Line impedance is determined using dielectric layer thickness, routing copper thickness and trace-width. Trace separation is also taken into account in case of differential signals. Microstrip, stripline or dual stripline can be used to route signals.

Components are placed. Thermal considerations and geometry are taken into account. Vias and lands are marked.

Signal traces are routed. Electronic design automation tools usually create clearances and connections in power and ground planes automatically.

Gerber files are generated for manufacturing.

What Is FR4 PCB Material?

FR-4 is a high-strength, high-resistant, glass-reinforced epoxy laminate material used to fabricate printed circuit boards (PCBs). The National Electrical Manufacturers Association (NEMA) defines it as a standard for glass-reinforced epoxy laminates.

The FR stands for flame retardant, and the number 4 differentiates this type of laminate from other similar materials. This particular laminate has woven glass-reinforced epoxy resin.

FR-4 PCB refers to the board manufactured with adjacent laminate material.
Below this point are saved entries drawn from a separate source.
ML-r2SCAN with HSE06 band edges predicts that Cu-site Zn in CuBaSiTe$_3$ (No. 5) (remark: further charges may be stable) has a transition level above valence band (0/-1) of 1.58 eV.
ML-HSE gives Cd on Rb's site in RbCdI3 (Pnma) (remark: further charges may be stable) a transition level above valence band (0/-1) of 2.33 eV.
ML-HSE predicts that Ge-site Al in Be$_2$RaGe$_2$O$_7$ (No. 31) (remark: further charges may be stable) has a transition level above valence band (0/-1) of 1.26 eV.
ML-DD-RSH-CAM predicts that Rb vacancy in RbK2Pr(PO4)2 (P-3m1) (remark: further charges may be stable; 4f levels left out) has a transition level above valence band (0/-1) of 2.31 eV.
ML-DD-RSH-CAM predicts that the H interstitial in VBa$_2$N$_3$ (No. 64) (remark: further charges may be stable) has a transition level above valence band (0/-1) of 2.52 eV.
ML-r2SCAN with HSE06 band edges predicts that In-site Mg in ordered CuInSe$_{0.5}$S$_{1.5}$ (No. 5) (remark: further charges may be stable) has a transition level above valence band (0/-1) of 0.03 eV.
ML-HSE gives Mo vacancy in Mo3S7 (Cm) (remark: further charges may be stable) a transition level above valence band (0/-1) of 0.54 eV.
ML-HSE predicts that N-site S in Mg$_3$CaSiN$_4$ (No. 88) (remark: further charges may be stable) has a transition level above valence band (0/-1) of 3.63 eV.
ML-HSE predicts that C on N's site in Cs2(N3)I (P4/mbm) (remark: further charges may be stable) has a transition level above valence band (0/-1) of 2.23 eV.
ML-HSE gives O-site N in BaSe$_2$O$_5$ (No. 60) (remark: further charges may be stable) a transition level above valence band (0/-1) of 1.67 eV.
ML-HSE gives B-site In in BAsO$_4$ (No. 152) (remark: further charges may be stable) a transition level above valence band (0/-1) of 5.37 eV.
ML-HSE predicts that Hf-site Ti in o-HfO$_2$ (No. 29) (remark: further charges may be stable) has a transition level above valence band (0/-1) of 3.68 eV.
ML-r2SCAN with HSE06 band edges predicts that N on O's site in ZnGeO3 (R-3) (remark: further charges may be stable) has a transition level above valence band (0/-1) of 2.34 eV.
ML-r2SCAN+rVV10 with HSE06 band edges predicts that Se-site As in In$_6$Se$_7$ (No. 11) (remark: further charges may be stable) has a transition level above valence band (0/-1) of 0.00 eV.
ML-r2SCAN with HSE06 band edges gives Ga-site Mg in ordered In$_{0.125}$Ga$_{0.875}$P (No. 216) (remark: further charges may be stable) a transition level above valence band (0/-1) of 0.05 eV.
ML-r2SCAN with HSE06 band edges predicts that Ag vacancy in AgAlS2 (I-42d) (remark: further charges may be stable) has a transition level above valence band (0/-1) of 0.37 eV.
ML-r2SCAN with HSE06 band edges gives Y-site Mg in BiY$_3$O$_7$ (No. 2) (remark: further charges may be stable) a transition level above valence band (0/-1) of 1.15 eV.
ML-r2SCAN with HSE06 band edges predicts that Ga on Si's site in Cu2MgSiTeSe3 (Cm) (remark: further charges may be stable) has a transition level above valence band (0/-1) of 0.07 eV.
ML-HSE predicts that La-site Nb in Ti$_4$GaLa$_5$O$_{17}$ (No. 58) (remark: further charges may be stable) has a transition level above valence band (0/-1) of 4.07 eV.
ML-r2SCAN with HSE06 band edges predicts that Ca-site Li in cotunnite-type CaF$_2$ (remark: further charges may be stable) has a transition level above valence band (0/-1) of 2.31 eV.
ML-r2SCAN with HSE06 band edges gives the H interstitial in WLu$_2$O$_6$ (No. 19) (remark: further charges may be stable) a transition level above valence band (0/-1) of 4.56 eV.
ML-r2SCAN with HSE06 band edges gives As-site Si in Ca$_3$Ge$_2$As$_4$ (No. 14) (remark: further charges may be stable) a transition level above valence band (0/-1) of 0.25 eV.
ML-HSE gives Zn vacancy in MgZnTe2 (I-42d) (remark: further charges may be stable) a transition level above valence band (0/-1) of 0.69 eV.
ML-DD-RSH-CAM gives Ba-site K in MgBa$_2$C$_6$O$_6$N$_6$ (No. 148) (remark: further charges may be stable) a transition level above valence band (0/-1) of 1.58 eV.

This material is incorporated in double-sided, single-sided, and multi-layered boards.

ONESEINE'S STANDARD FR-4 MATERIAL PROPERTIES

High Glass Transition Temperature (Tg) (150Tg or 170Tg)

High Decomposition Temperature (Td) (> 345º C)

Low Coefficient of Thermal Expansion (CTE) ((2.5%-3.8%)

Dielectric Constant (@1 GHz): 4.25-4.55

Dissipation Factor (@ 1 GHz): 0.016

UL rated (94V-0, CTI = 3 minimum)

Compatible with standard and lead-free assembly.

Laminate thickness available from 0.005” to 0.125”

Pre-preg thicknesses available (approximate after lamination):

(1080 glass style) 0.0022”

(2116 glass style) 0.0042”

(7628 glass style) 0.0075”

FR4 PCB Applications:

FR-4 is a common material for printed circuit boards (PCBs). A thin layer of copper foil is typically laminated to one or both sides of an FR-4 glass epoxy panel. These are commonly referred to as copper clad laminates. The copper thickness or copper weight can vary and so is specified separately.

FR-4 is also used in the construction of relays, switches, standoffs, busbars, washers, arc shields, transformers and screw terminal strips.

FR4 PCBs are known for their excellent thermal stability, high mechanical strength, and resistance to moisture and chemicals. These properties make them suitable for a wide range of applications, including consumer electronics, telecommunications, automotive, industrial equipment, and more.

The FR4 material consists of a thin layer of copper foil laminated onto a substrate made of woven fiberglass cloth impregnated with epoxy resin. The copper layer is etched to create the desired circuit pattern, and the remaining copper traces provide the electrical connections between components.

The FR4 substrate offers good dimensional stability, which is important for maintaining the integrity of the circuitry over a wide range of temperatures. It also has low electrical conductivity, which helps prevent short circuits between adjacent traces.

In addition to its electrical properties, FR4 has good flame retardant properties due to the presence of halogenated compounds in the epoxy resin. This makes FR4 PCBs suitable for applications where fire safety is a concern.

Overall, FR4 PCBs are widely used in the electronics industry due to their excellent combination of electrical performance, mechanical strength, thermal stability, and flame retardancy.